WORK TO BE COMPLETED =>
According to the STACK page on answer tests, which three values can Result take?

READING TEXT =>
┌──
STACK Documentation

Documentation home | Category index | Site map

Answer tests

An answer test is used to compare two expressions to establish whether they satisfy some mathematical criteria. The prototype test is to establish if they are the same. That is to say, algebraically equivalent.

The exact behaviour of each answer test can be seen from STACK's test suite for STACK Answer tests.

This compares pairs of expressions and displays the outcomes from each test. Mainly used to ensure STACK is working, it is invaluable for understanding what each test really does. In particular it enables authors to see examples of which expressions are the same and different together with examples of the automatically generated feedback. This feedback can be suppressed using the quiet tick-box in the potential response tree node.

Introduction

Informally, the answer tests have the following syntax

[Errors, Result, FeedBack, Note] = AnswerTest(StudentAnswer, TeacherAnswer, Opt)

Where,

Variable Description
StudentAnswer A CAS expression, assumed to be the student's answer.
TeacherAnswer A CAS expression, assumed to be the model answer.
Opt Any options which the specific answer test provides. For example, a variable, the accuracy of the numerical comparison, number of significant figures.

Note that since the tests can provide feedback, tests which appear to be symmetrical, e.g. Algebraic Equivalence, really need to assume which expression belongs to the student and which to the teacher.

Variable Description
Errors Hopefully this will be empty!
Result is either true, false, or fail (which indicates a failure of the test). This determines which branch of the tree is traversed.
FeedBack This is a text string which is displayed to the student. It is CASText which may depend on properties of the student's answer.
Note This is a text string which is used for Reporting. Each answer note is concatenated with the previous notes and any contributions from the branch.

The feedback is only shown to a student if the quiet option is set to 'no'. If feedback is shown, then examples are given in the answer-test test suite. Login as the admin user then navigate to

 Home > Site administration > Plugins > Question types > Stack

Equality

A crucial component in the assessment process the ability to decide if two expressions are equal.

Let us assume a teacher has asked a student to expand out \((x+1)^2\) and the response they have from one student is \(x^2+x+x+1\). This is "correct" in the sense that it is algebraically equivalent to \((x+1)^2\) and is in expanded form (actually two separate mathematical properties) but "incorrect" in the sense that the student has not gathered like terms by performing an addition \(x+x\). What about a response \(2x+x^2+1\)? This is, arguably, better in the sense that the terms are gathered, but the student here did not order the terms to write their expression in canonical form. Hence, we need quite a number of different answer tests to establish equality in various senses of the word.

Test Description
CasEqual Are the parse trees of the two expressions equal?
EqualComAss Are they equal up to commutativity and associativity of addition and multiplication, together with their inverses minus and division? For example \[a+b=b+a\mbox{,}\] but \[x+x\neq 2x\mbox{.}\] This is very useful in elementary algebra, where we want the form of the answer exactly. Simplification is automatically switched off when this test is applied, otherwise it makes no sense.
└──
STUDY MATERIAL =>
┌──
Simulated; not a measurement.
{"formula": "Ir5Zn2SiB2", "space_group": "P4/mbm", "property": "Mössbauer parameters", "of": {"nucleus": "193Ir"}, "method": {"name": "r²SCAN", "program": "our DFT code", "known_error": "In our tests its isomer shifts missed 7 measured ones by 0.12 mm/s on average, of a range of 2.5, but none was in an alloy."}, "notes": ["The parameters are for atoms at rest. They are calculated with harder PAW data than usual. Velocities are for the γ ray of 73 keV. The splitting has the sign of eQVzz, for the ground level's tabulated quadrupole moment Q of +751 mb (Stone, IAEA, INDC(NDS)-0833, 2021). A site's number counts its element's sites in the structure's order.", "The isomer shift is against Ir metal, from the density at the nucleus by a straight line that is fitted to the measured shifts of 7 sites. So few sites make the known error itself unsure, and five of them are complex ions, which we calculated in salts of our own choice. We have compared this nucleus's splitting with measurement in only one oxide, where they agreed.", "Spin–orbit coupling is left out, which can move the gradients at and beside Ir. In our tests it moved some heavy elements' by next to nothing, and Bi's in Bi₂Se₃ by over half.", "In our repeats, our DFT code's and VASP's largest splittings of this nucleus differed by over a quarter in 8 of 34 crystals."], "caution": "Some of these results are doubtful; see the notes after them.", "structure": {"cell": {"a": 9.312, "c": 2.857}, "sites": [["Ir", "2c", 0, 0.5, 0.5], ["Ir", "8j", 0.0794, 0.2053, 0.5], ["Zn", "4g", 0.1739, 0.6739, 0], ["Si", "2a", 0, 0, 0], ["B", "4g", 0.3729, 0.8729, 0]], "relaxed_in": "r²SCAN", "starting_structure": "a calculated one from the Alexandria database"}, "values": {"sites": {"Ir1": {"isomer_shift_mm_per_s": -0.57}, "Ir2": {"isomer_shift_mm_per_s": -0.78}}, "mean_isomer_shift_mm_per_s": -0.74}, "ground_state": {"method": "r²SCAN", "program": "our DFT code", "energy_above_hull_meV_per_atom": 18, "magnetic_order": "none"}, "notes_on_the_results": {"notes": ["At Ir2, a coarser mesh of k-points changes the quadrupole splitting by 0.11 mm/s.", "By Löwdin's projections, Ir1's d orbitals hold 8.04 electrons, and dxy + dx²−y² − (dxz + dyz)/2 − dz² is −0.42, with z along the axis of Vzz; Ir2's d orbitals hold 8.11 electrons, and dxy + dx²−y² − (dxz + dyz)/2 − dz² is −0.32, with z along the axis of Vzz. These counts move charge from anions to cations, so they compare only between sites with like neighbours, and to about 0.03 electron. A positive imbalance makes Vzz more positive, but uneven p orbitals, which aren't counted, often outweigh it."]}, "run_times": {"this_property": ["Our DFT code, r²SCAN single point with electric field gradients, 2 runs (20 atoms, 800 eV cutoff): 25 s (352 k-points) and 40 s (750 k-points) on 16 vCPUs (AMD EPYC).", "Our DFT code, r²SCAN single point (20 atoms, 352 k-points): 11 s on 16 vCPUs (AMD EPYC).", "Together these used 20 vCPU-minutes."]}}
└──
┌──
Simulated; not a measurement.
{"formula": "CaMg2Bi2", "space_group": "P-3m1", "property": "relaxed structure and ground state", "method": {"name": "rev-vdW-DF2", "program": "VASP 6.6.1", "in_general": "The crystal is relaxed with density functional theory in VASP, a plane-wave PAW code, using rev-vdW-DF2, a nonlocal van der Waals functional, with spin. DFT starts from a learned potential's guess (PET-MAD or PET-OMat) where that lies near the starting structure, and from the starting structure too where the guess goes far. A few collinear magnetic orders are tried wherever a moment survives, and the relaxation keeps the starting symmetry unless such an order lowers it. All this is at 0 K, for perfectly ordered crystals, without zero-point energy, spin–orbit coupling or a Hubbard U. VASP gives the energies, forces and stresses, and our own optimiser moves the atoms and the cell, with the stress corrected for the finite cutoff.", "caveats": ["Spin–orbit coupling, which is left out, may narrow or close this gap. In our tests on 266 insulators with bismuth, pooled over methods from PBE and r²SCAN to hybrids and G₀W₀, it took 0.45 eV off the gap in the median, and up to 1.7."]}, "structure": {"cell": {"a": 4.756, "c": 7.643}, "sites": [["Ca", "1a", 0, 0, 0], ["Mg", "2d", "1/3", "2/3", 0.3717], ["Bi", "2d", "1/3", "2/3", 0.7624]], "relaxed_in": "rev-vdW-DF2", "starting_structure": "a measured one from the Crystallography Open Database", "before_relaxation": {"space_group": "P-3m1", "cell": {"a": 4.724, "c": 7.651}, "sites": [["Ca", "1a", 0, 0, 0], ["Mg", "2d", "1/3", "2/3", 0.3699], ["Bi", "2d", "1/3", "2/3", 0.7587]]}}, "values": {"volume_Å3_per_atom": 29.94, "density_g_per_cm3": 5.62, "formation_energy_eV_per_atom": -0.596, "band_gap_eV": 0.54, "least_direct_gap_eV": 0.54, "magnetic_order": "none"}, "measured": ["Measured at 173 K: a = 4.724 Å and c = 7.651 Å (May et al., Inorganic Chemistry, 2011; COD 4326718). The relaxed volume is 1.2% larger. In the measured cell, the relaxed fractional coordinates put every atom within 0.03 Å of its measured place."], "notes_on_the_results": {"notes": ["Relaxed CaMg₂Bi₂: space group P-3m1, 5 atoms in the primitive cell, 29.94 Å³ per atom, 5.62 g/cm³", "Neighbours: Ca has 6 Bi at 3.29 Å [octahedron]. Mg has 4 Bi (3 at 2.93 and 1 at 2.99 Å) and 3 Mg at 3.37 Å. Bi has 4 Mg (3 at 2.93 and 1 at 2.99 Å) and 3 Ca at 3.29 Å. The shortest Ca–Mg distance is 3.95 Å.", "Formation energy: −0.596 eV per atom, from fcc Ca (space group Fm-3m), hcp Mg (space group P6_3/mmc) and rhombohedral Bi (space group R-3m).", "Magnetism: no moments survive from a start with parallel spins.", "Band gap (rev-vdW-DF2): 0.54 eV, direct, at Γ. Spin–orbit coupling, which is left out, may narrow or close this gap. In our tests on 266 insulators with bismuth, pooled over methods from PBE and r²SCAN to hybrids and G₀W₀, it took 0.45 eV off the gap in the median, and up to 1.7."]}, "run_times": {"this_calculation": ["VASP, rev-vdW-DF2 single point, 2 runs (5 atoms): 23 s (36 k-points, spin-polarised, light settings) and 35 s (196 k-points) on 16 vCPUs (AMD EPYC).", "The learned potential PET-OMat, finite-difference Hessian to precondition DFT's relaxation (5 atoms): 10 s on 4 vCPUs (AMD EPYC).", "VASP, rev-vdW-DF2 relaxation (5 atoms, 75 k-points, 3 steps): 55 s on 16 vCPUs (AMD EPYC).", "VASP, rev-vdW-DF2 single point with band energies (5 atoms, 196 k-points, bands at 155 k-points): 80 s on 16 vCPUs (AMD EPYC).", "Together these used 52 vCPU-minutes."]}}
└──
RESPONSE AREA =>
True, false, or fail.